*Prompt:* Once the line holding "r²SCAN run on Ba2CuZn3Sn4" is found in the listing below, write it out and each later line exactly, up to and including the one holding "PBEsol run on Zr3O".

::: Material shown :::

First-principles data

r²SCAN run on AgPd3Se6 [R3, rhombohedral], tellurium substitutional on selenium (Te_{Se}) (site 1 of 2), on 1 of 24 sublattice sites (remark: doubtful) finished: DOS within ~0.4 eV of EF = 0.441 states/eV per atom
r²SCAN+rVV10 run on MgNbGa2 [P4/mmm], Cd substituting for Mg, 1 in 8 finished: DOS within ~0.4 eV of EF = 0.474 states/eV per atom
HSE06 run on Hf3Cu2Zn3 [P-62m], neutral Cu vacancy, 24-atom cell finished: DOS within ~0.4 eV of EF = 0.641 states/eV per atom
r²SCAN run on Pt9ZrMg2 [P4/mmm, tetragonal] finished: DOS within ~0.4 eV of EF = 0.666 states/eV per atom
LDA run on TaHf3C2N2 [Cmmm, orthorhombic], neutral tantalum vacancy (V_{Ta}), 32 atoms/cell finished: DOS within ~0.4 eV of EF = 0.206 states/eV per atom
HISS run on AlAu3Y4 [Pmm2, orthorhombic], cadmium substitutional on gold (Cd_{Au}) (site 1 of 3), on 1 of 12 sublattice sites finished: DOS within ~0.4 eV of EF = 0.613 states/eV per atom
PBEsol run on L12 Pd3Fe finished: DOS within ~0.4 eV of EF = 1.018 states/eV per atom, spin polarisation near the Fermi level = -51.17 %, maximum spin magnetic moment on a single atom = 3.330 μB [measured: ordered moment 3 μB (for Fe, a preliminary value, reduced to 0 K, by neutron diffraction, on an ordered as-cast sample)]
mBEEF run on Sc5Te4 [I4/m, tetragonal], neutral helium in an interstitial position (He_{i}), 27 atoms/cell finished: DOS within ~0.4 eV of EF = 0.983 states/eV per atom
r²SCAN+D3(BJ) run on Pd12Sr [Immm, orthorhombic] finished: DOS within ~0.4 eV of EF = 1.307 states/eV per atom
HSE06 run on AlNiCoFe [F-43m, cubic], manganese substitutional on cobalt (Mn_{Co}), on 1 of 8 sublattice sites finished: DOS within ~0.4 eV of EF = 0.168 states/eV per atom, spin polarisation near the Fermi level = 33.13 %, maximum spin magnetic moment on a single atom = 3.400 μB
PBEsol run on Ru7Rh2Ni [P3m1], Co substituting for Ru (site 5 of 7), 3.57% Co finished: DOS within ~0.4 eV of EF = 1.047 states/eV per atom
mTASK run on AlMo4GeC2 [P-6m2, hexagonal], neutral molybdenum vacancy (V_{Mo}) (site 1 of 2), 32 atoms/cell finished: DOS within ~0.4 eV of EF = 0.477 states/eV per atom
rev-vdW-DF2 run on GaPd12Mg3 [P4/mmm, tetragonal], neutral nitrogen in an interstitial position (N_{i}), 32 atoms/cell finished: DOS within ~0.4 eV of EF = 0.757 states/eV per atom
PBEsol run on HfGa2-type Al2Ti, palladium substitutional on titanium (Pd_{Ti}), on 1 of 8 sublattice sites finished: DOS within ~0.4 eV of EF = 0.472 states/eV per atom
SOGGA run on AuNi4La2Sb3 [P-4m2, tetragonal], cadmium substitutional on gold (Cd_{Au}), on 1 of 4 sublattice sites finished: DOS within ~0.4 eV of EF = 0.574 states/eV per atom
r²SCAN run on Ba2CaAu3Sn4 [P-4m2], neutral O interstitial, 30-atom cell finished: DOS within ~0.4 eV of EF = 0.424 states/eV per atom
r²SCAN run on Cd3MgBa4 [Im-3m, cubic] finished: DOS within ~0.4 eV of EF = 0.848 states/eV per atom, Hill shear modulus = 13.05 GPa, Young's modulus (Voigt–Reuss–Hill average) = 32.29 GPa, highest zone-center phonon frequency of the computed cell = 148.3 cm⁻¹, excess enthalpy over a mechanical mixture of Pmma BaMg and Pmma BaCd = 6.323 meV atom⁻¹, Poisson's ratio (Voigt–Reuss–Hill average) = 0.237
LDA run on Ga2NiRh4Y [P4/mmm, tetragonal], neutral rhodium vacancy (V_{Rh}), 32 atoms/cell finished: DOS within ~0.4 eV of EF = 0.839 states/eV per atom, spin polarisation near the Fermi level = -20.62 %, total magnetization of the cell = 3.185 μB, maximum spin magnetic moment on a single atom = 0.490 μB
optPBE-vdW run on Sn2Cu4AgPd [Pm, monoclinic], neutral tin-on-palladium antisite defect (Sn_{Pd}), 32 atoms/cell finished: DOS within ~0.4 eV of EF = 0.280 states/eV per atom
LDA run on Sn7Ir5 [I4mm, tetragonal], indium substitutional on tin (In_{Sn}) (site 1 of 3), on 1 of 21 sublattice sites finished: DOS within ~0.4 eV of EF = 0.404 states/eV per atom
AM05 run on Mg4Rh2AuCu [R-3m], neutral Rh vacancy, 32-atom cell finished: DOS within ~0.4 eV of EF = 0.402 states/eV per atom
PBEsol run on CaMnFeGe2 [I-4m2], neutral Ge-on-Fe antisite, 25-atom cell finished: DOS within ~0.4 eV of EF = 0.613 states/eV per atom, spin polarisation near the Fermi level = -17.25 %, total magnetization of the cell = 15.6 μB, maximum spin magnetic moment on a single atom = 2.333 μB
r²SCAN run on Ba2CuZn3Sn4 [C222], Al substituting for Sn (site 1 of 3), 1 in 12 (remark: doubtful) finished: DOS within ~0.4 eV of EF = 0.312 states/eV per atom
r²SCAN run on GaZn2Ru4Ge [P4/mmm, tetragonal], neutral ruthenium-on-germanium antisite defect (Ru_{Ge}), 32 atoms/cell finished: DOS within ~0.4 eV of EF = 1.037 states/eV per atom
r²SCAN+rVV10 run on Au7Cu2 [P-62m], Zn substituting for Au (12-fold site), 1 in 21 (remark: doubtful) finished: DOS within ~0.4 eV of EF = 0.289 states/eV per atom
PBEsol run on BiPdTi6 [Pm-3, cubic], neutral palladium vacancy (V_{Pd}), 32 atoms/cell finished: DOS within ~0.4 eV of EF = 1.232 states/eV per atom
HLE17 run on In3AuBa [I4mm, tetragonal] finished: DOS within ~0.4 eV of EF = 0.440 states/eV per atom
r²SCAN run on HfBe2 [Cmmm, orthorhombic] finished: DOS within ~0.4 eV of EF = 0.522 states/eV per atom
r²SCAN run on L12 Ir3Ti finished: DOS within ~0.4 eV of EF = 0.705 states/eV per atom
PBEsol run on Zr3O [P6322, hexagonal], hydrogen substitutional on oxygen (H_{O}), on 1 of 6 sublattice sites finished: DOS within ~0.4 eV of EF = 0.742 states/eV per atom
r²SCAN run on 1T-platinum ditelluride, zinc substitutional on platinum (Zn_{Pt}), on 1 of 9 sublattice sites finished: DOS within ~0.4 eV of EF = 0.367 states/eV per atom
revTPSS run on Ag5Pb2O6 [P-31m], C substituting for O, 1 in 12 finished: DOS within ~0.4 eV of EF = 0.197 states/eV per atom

:::

*Solved exercise:*
r²SCAN run on Ba2CuZn3Sn4 [C222], Al substituting for Sn (site 1 of 3), 1 in 12 (remark: doubtful) finished: DOS within ~0.4 eV of EF = 0.312 states/eV per atom
r²SCAN run on GaZn2Ru4Ge [P4/mmm, tetragonal], neutral ruthenium-on-germanium antisite defect (Ru_{Ge}), 32 atoms/cell finished: DOS within ~0.4 eV of EF = 1.037 states/eV per atom
r²SCAN+rVV10 run on Au7Cu2 [P-62m], Zn substituting for Au (12-fold site), 1 in 21 (remark: doubtful) finished: DOS within ~0.4 eV of EF = 0.289 states/eV per atom
PBEsol run on BiPdTi6 [Pm-3, cubic], neutral palladium vacancy (V_{Pd}), 32 atoms/cell finished: DOS within ~0.4 eV of EF = 1.232 states/eV per atom
HLE17 run on In3AuBa [I4mm, tetragonal] finished: DOS within ~0.4 eV of EF = 0.440 states/eV per atom
r²SCAN run on HfBe2 [Cmmm, orthorhombic] finished: DOS within ~0.4 eV of EF = 0.522 states/eV per atom
r²SCAN run on L12 Ir3Ti finished: DOS within ~0.4 eV of EF = 0.705 states/eV per atom
PBEsol run on Zr3O [P6322, hexagonal], hydrogen substitutional on oxygen (H_{O}), on 1 of 6 sublattice sites finished: DOS within ~0.4 eV of EF = 0.742 states/eV per atom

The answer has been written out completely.